I started to prepare a small C++ file to reproduce this issue. Do you still need it or is there a way to add this to the onnxruntime tests?
@r0l1 We had a fix for this concurrent issue and plan to make it into ORT 1.17 Could you also help verify it? thank you.
@chilo-ms that was fast. Just checked out the latest main branch and the issue is fixed now. Thank you very much!
@chilo-ms that was fast. Just checked out the latest main branch and the issue is fixed now. Thank you very much!
@r0l1 thanks for reporting the issue and helping us repro/test/validate!
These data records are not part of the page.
DFT results

Task: estimate the PET-MAD-S 1.6 (machine-learned potential) result for CuPb2As3 (space group Cc) (-1.5% biaxial strain in the (010) plane).
Answer: volume 27.1 Å³ per atom

Q: What does GGA-PBEsol give for hexagonal LiZrNO (space group P$\bar{6}$m2, hexagonal)?
A: The lowest optical phonon at the zone centre (negative if imaginary) is 228.9 cm⁻¹, the mean electronic relative permittivity is 5.706 and the long-wavelength refractive index (mean over directions) is 2.389.

Task: estimate the GGA-PBEsol result for hexagonal In$_{2}$Ni$_{2}$Te (space group P$\bar{6}$m2, hexagonal).
Answer: density of states within about 0.2 eV of the Fermi level 0.719 states/eV per atom, spin polarisation near the Fermi level -7.93 %, largest spin moment on one atom 0.157 μB, shear modulus (Hill average) 23.77 GPa, Young's modulus (Hill average) 65.47 GPa and elastic constant C11 134.1 GPa

Task: estimate the r²SCANh result for monoclinic GeSH$_{2}$ (space group Cm, monoclinic).
Answer: calculated smallest direct gap 3.435 eV

Task: estimate the PET-OMat-S (machine-learned potential) result for trigonal AlB$_{2}$P$_{2}$Sb (space group P3m1, trigonal).
Answer: bulk modulus 100 GPa

Task: estimate the r²SCAN result for InAl5P3N3 (space group P3m1).
Answer: formation energy -0.68 eV per atom

Task: estimate the HSE result for CaZn2 (space group Fd-3m).
Answer: calculated band gap 0.00 eV

Q: What does PET-MAD-S 1.6+D3(BJ) (machine-learned potential) give for triclinic VNIBr$_{3}$ (space group P$\bar{1}$, triclinic)?
A: The formation energy is -0.70 eV per atom.

Q: What does GGA-PBEsol give for monoclinic BAl$_{2}$N$_{3}$ (space group Cc, monoclinic) (+2% biaxial strain parallel to (100), zero out-of-plane strain)?
A: The calculated band gap is 2.80 eV.

Task: estimate the HSE result for tetragonal TlAgSe (space group P4/nmm, tetragonal) (in the unit cell of KAgSe).
Answer: mean distance to the nearest neighbour 2.976 Å and mean distance from the Tl site to its 9 nearest neighbours 3.407 Å

Task: estimate the rVV10 result for trigonal HfSnSe$_{3}$Te (space group P3m1, trigonal).
Answer: lattice constant a 3.909 Å, lattice constant c 12.66 Å, density 6.561 g/cm³ and mean distance to the nearest neighbour 2.777 Å

Task: estimate the TM result for tetragonal ZrAgIn$_{2}$ (space group P4/mmm, tetragonal).
Answer: density of states within about 0.2 eV of the Fermi level 0.379 states/eV per atom and mean Fermi velocity 5.811 10⁵ m/s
Calculated properties

formula	space group	case	theory	remark	result	expt.
RbCl	Pm-3m	+3.6% uniaxial strain along [110], other dimensions held	HSE06@PBE	-	calculated minimum direct band gap 6.303 eV	unstrained RbCl (rocksalt, Fm-3m): band gap 8.2 eV (80 K, direct, Γ15(3/2)-Γ1 interband threshold, optical absorption)
hexagonal Ru3Ga	#194	-	PET-OMat-S (machine-learned potential)	-	heat of formation 0.1 eV per atom	-
tetragonal ordered Hf0.5Zr0.5N	#123	biaxially strained by +3% in the (001) plane, cell otherwise fixed	PBE	-	density of states N(E) averaged over approximately EF ± 0.2 eV 0.334 states/eV per atom; mean Fermi speed 9.658 10⁵ m/s; strain energy per atom 40.23 meV per atom; mean in-plane stress σ∥ (positive = tensile) 16.54 GPa	-
β-Sn3N4	-	uniaxial strain ε = +2% along [0001]	PBE0	-	calculated VBM–CBM gap 2.0 eV	unstrained Sn3N4 (Fd-3m): band gap 1.6 eV (powder, soft X-ray absorption and emission spectroscopy)
cubic SrSnCrNbO6	#216	-	PBE	not the ground state	V/N 13 Å^3/atom	-
tetragonal perovskite PbTiO3	-	at 16 gigapascals	PBE0	-	calculated VBM–CBM gap 3.3 eV	-
monoclinic TaP2	#12	-	PBE	-	V/N 16 Å^3/atom	-
ThTe3	-	sheet	PET-OMat-S (machine-learned potential)	-	lowest optical phonon frequency at Γ (imaginary shown as negative) 25.10 cm-1	-
hexagonal Mo3TiS8	#187	-	rev-vdW-DF2	-	calculated VBM–CBM gap 0.0 eV	-
orthorhombic MnVC2	#38	-	PBEsol	-	heat of formation 0.2 eV per atom	-
rhombohedral Ga13Ge2	#166	-	RPBE	-	V/N 26 Å^3/atom	-
cubic Sr2TiSnO6	#225	at 3 gigapascals	vdW-DF-C09	-	V/N 13 Å^3/atom	-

First-principles data

delta-HAlO2 (space group Pmn21), neutral interstitial H (H_i), 32-atom cell by DFT (PBEsol) => total spin moment per cell 1 μ_B, maximum local spin moment 0.350 μ_B
monoclinic Ba3CdF8 (space group Pm), La on the Ba site (La_Ba) (site 1 of 3), 1 in 6 by DFT (PBEsol) (remark: doubtful) => total spin moment per cell 0.259 μ_B, maximum local spin moment 0.034 μ_B
PbSb2O6-type SrSb2O6 (space group P-31m), neutral Sb vacancy (V_Sb), 27-atom cell by DFT (PBEsol) => total spin moment per cell 5 μ_B, maximum local spin moment 0.607 μ_B
cubic Ba2AlTaO6 (space group Fm-3m), neutral Ta vacancy (V_Ta), 40-atom cell by DFT (PBEsol) => total spin moment per cell 5 μ_B, maximum local spin moment 0.414 μ_B
monoclinic ZnN2H4Se (space group P21), Cu on the Zn site (Cu_Zn), 1 in 4 by r2SCAN meta-GGA (remark: doubtful: the cell isn't fully relaxed) => total spin moment per cell 0.333 μ_B, maximum local spin moment 0.181 μ_B
R-phase BiFeO3, Co on the Fe site (Co_Fe), 1 in 6 by r²SCAN+rVV10 => total spin moment per cell 1 μ_B, maximum local spin moment 3.745 μ_B
triclinic Ag4Ga4S6TeSe (space group P1), Mg on the Ga site (Mg_Ga) (site 3 of 4), 12.5% Mg by DFT (PBE) (remark: doubtful: the moment doesn't fit the electron count, so bands are partly filled on this k-mesh) => total spin moment per cell 0.708 μ_B, maximum local spin moment 0.073 μ_B
cubic CoAl2O4 (space group Fd-3m), Ag on the Co site (Ag_Co), 1 in 8 by DFT (PBEsol) (remark: doubtful: the moment doesn't fit the electron count, so bands are partly filled on this k-mesh) => total spin moment per cell 2.812 μ_B, maximum local spin moment 2.381 μ_B
trigonal Ga3P2As (space group P3m1), neutral Ga vacancy (V_Ga) (next to 4 P), 24-atom cell by DFT (PBE) => total spin moment per cell 1.085 μ_B, maximum local spin moment 0.155 μ_B
WMoO6 (space group P4mm), V substituting for Mo, 1 in 4 by DFT (PBE) (remark: doubtful) => total spin moment per cell 0.105 μ_B, maximum local spin moment 0.007 μ_B
Zn2SiO4 (space group I-42d), Sb substituting for Si, 1 in 4 by DFT (PBE) (remark: doubtful) => total spin moment per cell 0.467 μ_B, maximum local spin moment 0.077 μ_B
monoclinic ZrO2 (space group P21/c), P substituting for O (3-fold site), 1 in 16 by DFT (PBEsol) => total spin moment per cell 1 μ_B, maximum local spin moment 0.357 μ_B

Calculated properties

| formula | symmetry | system | functional | remark | result |
|---|---|---|---|---|---|
| rhombohedral SnSb2Te4 | #166 | sheet, 2 layers | rev-vdW-DF2 | - | E_vac − E_CBM 4.5 eV |
| MoGeSi | I4mm | (110) surface, 6.9 Å film | DFT-PBEsol | - | surface formation energy 2.2 J/m^2 |
| rhombohedral ordered Sn0.5Ge0.5 | #166 | Sn-site Ta (TaSn), 1 in 14 | DFT-PBEsol | - | a-axis length 4.302 Å; c-axis lattice parameter 21.24 Å; mean distance between the dopant and its 4 nearest neighbours 2.585 Å; relative change in volume per atom -0.732 % |
| cubic SnSTe | #216 | (001) surface plane, 16.9 Å film | DFT-PBEsol | doubtful: it includes the strain energy of another functional's geometry | surface formation energy 0.3 J/m^2 |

First-principles data

| Compound | Space group | System | Method | Result |
|---|---|---|---|---|
| Zr3InN | Pm-3m, No. 221 | -2% uniaxial strain along [001] | AM05 | uniaxial stress (+ tensile, − compressive) -1.234 GPa |
| SrSi4O9 | P-6c2 | - | DFT (r2SCAN) | enthalpy of formation -3.11 eV atom⁻¹ |
| VNbCN | C2/m, No. 12 | - | PBEsol+DMFT | calculated band-gap energy 0.00 eV |
| MnIrCoSn | F-43m, No. 216 | - | DFT (PBEsol) | atomic volume 14.2 A^3/atom |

Hi Everyone, Quick info, which version of onnxruntime did this patch go into, I am working on sherpa-onnx using onnxrt 1.17.1 Observing some mismatched output with TensorRT enabled but holds good with CPU,CUDA If this patch is in any later version will have a look and verify!
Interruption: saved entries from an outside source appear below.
DFT results

orthorhombic nickel monosilicide (NiSi) (Pmmn) was studied in PET-OMAD-S (machine-learned potential), where its volume equals 11.3 Å³ per atom. As measured, NiSi (Pnma) has a volume of 12.10 Å³/atom (diffraction).

monoclinic TaWC₂ (010) (C2/m) (thickness t = 4.7 Å) was studied in PET-MAD-S 1.6 (machine-learned potential), where its surface energy equals 3.21 J/m².

A neutral Ni monovacancy (VNi) in orthorhombic CoNiB (Fmmm) (24-atom simulation cell, -2.4% equibiaxial strain parallel to (100), a {001} plane of the underlying tetragonal lattice) was studied in PBEsol (remark: doubtful), where its net spin moment of the cell equals 4.562 μB.

Within SevenNet-l3i5 (machine-learned potential), neutral interstitial O (Oᵢ) in cubic Laves phase CaRh₂ (24-atom host supercell, Ca-rich regime) is found to have a formation energy of -0.48 eV.

Within PBEsol, trigonal Al₂AsBi (112̄0) (P3m1) (thickness t = 4.2 Å) is found to have a computed smallest direct gap of 1.580 eV.

Within LDA, a neutral Ga monovacancy (VGa) (site 2 of 3) in trigonal Ga₃Al₃PSb₅ (P3m1) (36-atom simulation cell, with respect to the elemental phases) (remark: doubtful) is found to have a formation energy of 2.03 eV.

Within SevenNet-l3i5 (machine-learned potential), rhombohedral LiAgBi₂O₆ (R3) is found to have a formation energy of -0.89 eV per atom.

rhombohedral ScZnAlO₄ (R3m) was studied in PBEsol, where its lattice constant a equals 3.218 Å, its lattice constant c equals 25.27 Å, its density equals 4.425 g/cm³, its mean distance to the nearest neighbour equals 1.926 Å and its shortest distance between two atoms equals 1.858 Å.

rhombohedral Mg₂BeCd₂Te₅ (R3m) was studied in PBE, where its hole mass (harmonic mean over directions) equals 0.322 m_e, its shear modulus (Hill average) equals 13.92 GPa, its Young's modulus (Hill average) equals 37.12 GPa, its elastic constant C11 equals 55.37 GPa and its elastic constant C12 equals 26.59 GPa.

Within PBE, a (101̄0) slab of gallium nitride (GaN) (thickness t = 11.0 Å) is found to have an ionization potential of 5.67 eV. As measured, GaN (P63mc) has an ionisation energy of 7.5 eV (p-type; sum of electron affinity and band gap).

Within HSE06@PBE, monoclinic zirconia (001) (thickness t = 10.6 Å) is found to have an ionization potential of 8.37 eV.

Within BLYP, monoclinic ordered Sn₀.₁₂₅Ge₀.₁₂₅Si₀.₇₅O₂ (C2) is found to have a hole mass (harmonic mean over directions) of 3.428 m_e.

Within PET-MAD-S 1.6 (machine-learned potential), S-site N (NS) in trigonal WSSe (P3̄m1) ((0001) biaxial strain ε∥ = +1.5% (ordered-cell indexing), 1 of 8 sublattice sites) (remark: doubtful: it includes the strain energy of another functional's geometry) is found to have a substitution energy of 1.48 eV.

C11b tungsten disilicide (001) (thickness t = 15.6 Å) was studied in AM05, where its density of states within about 0.2 eV of the Fermi level equals 0.362 states/eV per atom.

A (101̄0) slab of indium nitride (InN) (thickness t = 12.3 Å) was studied in PBE+D3(BJ), where its computed band gap equals 0.21 eV. Experiment gives bulk InN (P63mc) a band gap of 0.7 eV (300 K, direct).

Se-site Te (TeSe) (3-fold site) in lacunar spinel GaNb₄Se₈ (12.5% Te-doped) was studied in r2SCAN (remark: doubtful), where its density of states within about 0.4 eV of the Fermi level equals 0.426 states/eV per atom.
DFT results

Ag diffusion along the Σ9 (221)[1-10] STGB in fcc Au was studied in r²SCAN (remark: this method missed its lab check; may depend on the cell's width), where its activation energy in the easiest direction minus the bulk's equals -0.16 eV and its activation energy in the easiest direction minus the bulk's, plus the segregation energy equals -0.19 eV.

When a (10-11)-oriented surface of rhenium technetium oxide (Re2TcO6) in P-31m, trigonal is calculated with r2SCAN, the surface energy is 1.65 J/m^2. When a (11-20)-oriented surface of chromium telluride (Cr5Te6) in P-31m, trigonal is calculated with r2SCAN, the surface energy is 0.48 J/m^2.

Should have been the 1.17 release. Check your tensorRT version. The newest version from NVIDIA has some problems.
Hi @r0l1,
Thanks for your suggestion.
Since I am using tensorrt with onnxruntime-gpu 1.17.1 (by doc tensorrt 8.6 is compatible) apart from that I have just installed below in my docker file
docker image : FROM nvidia/cuda:11.8.0-runtime-ubuntu22.04
libcudnn8=8.7.0.84-1+cuda11.8
RUN apt-get -y install libnvinfer8=8.6.1.6-1+cuda11.8 \
libnvinfer-plugin8=8.6.1.6-1+cuda11.8 \
libnvonnxparsers8=8.6.1.6-1+cuda11.8
Onnxruntime has dependency on these libs of tensorrt was my understanding, therefore not installing tensorrt separately, I think this should hold good. Let me know if this is otherwise.
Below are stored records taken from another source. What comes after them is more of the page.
formula, symmetry, system, method, remark, result
monoclinic WVSi₄, "C2/m, No. 12", "(110) surface, 8.8 Å slab", r2SCAN, -, D(E) averaged from about 0.2 eV below to about 0.2 eV above E_F 0.529 states/eV per atom
tetragonal Na₃NO₃, "I4cm, No. 108", -, PBE0@PBE, -, computed energy of the lowest unoccupied state relative to the highest occupied state 3.607 eV
cubic MgCa₃F₈, "Pm3̄m, No. 221", -, MACE-MPA-0 (machine-learned potential), -, mean atomic volume 13.2 A^3/atom
β1-Ni₃Si, -, "neutral interstitial B (Bᵢ), supercell size: 32 atoms, chemical potential limit: Si-rich", PBE, -, E_form 1.04 eV
In2Ga3AlAs3P3, Cm, -, rSCAN, -, average electron effective mass 0.11 m_e
hexagonal Sc₃YB₈, "P6/mmm, No. 191", -, MACE-MPA-0 (machine-learned potential), -, shear modulus (VRH average) 165.8 GPa; polycrystalline Young's modulus (Hill) 393.6 GPa; elastic modulus C11 461.0 GPa; elastic modulus C12 66.42 GPa; elastic modulus C13 113.2 GPa; elastic modulus C33 378.2 GPa
triclinic Zr₃Se₂S₄, "P1̄, No. 2", "freestanding sheet, 2L", PET-MAD-S 1.6+D3(BJ) (machine-learned potential), -, energy of cleavage 0.35 J m-2
tetragonal Al₄CuRu, "I422, No. 97", -, PET-OMAD-S (machine-learned potential), -, bulk elastic modulus 98 GPa
L21 AlRu₂Nb, -, "(110) surface, 8.7 Å slab", PBEsol, -, E_vac − E_F 4.56 eV
tetragonal Fe₂BaPAs, "I4mm, No. 107", "(100) surface, 5.8 Å slab", PBEsol, doubtful, nearest-neighbor distance averaged over all atoms 2.393 angstrom; film thickness (nucleus to nucleus) 4.302 angstrom; shortest interatomic distance d_min 2.087 angstrom
Cu3In2GaSe6, P-4m2, "neutral In-on-Cu antisite (site 2 of 2), 24-atom cell", PBEsol, -, average outward breathing displacement of the defect's nearest neighbours 0.325 angstrom; maximum atomic displacement in the host lattice 0.342 angstrom
monoclinic NaSb, "P2₁/c, No. 14", "neutral interstitial O (Oᵢ), supercell size: 32 atoms, chemical potential limit: Sb-rich", r2SCAN, -, E_form -2.19 eV
tetragonal ordered W₀.₅Mo₀.₅O₃, "P4mm, No. 99", "Nb on the W site (Nb_W), on 1 of 4 sublattice sites", rev-vdW-DF2, -, computed widest band gap in the vicinity of the Fermi level 0.420 eV; computed energy of the lowest unoccupied state relative to the highest occupied state 0.000 eV
orthorhombic VTiSi₄, "F222, No. 22", -, MACE-MPA-0 (machine-learned potential), -, bulk elastic modulus 155 GPa
tetragonal CdO, "P4₂/mnm, No. 136", "(001) surface, 3.6 Å slab", PBEsol, -, electron affinity (EA) 4.76 eV
SrScSi4, I-4m2, "(100) surface, 4.2 Å film", PET-OMat-S (machine-learned potential), -, surface formation energy 0.64 J m-2
FeB-type YPt, Pnma, "(100) surface, 10.4 Å film", PBEsol, -, D(E) averaged from about 0.2 eV below to about 0.2 eV above E_F 0.660 states/eV per atom
In3Ga2AsSb4, R3m, "(11-20) surface, 6.8 Å film", PBE, -, valence band maximum below the vacuum level 4.67 eV
triclinic ordered Ta₀.₅Nb₀.₅WS₄, "P1, No. 1", "Mo on the W site (Mo_W) (site 2 of 2), on 1 of 4 sublattice sites", PBE+D3(BJ), doubtful, D(E) averaged from about 0.4 eV below to about 0.4 eV above E_F 0.419 states/eV per atom
tetragonal GaHf₂, "I4/mcm, No. 140", "(101) surface, 6.2 Å slab", PBEsol, doubtful: it includes the strain energy of another functional's geometry, surface formation energy 2.00 J m-2
monoclinic CaMgCl₄, "P2/m, No. 10", "freestanding sheet, 2L", PBE+D3, -, valence band maximum below the vacuum level 8.26 eV
rhombohedral ordered Sc₀.₇₅Al₀.₂₅N, "R3̄m, No. 166", "(112̄0) surface, 6.2 Å slab", PBEsol, -, electron affinity (EA) 2.67 eV
tetragonal CuMgAs, "P4/nmm, No. 129", "Ni on the Cu site (Ni_Cu), on 1 of 8 sublattice sites", PBE, -, unit cell dimension a 4.006 angstrom; c lattice constant 6.270 angstrom; mean dopant–neighbour distance over the 12 closest atoms 2.720 angstrom; ΔV_atom/V_atom -0.986 %
trigonal ordered SnS₁.₅Te₀.₅, "P3m1, No. 156", -, PBE+D3(BJ), -, D(E) averaged from about 0.4 eV below to about 0.4 eV above E_F 0.253 states/eV per atom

Since 1.17 had this patch 1.17.1 should be holding good, any thoughts on tensorrt version for which this fix was? would be of great help!
Describe the issue
Doing concurrent session->Run calls without a mutex lock causes corrupt output matrices. The CPU and CUDA runtime providers work as excepted. Using the tensorRT provider causes this issue.
To reproduce
Forward matrices concurrently to one session without a mutex lock. Use the tensorRT runtime provider. The output matrices are corrupt and invalid.
Urgency
This issue is a release blocker and we must downgrade to ONNXRuntime 1.12.1 with tensorRT 8.4.3.
Platform
Linux
OS Version
linux 6.7.0 kernel
ONNX Runtime Installation
Built from Source
ONNX Runtime Version or Commit ID
1.16.3
ONNX Runtime API
C++
Architecture
X64
Execution Provider
TensorRT
Execution Provider Library Version
CUDA 11.8.0 TensorRT 8.6.1.6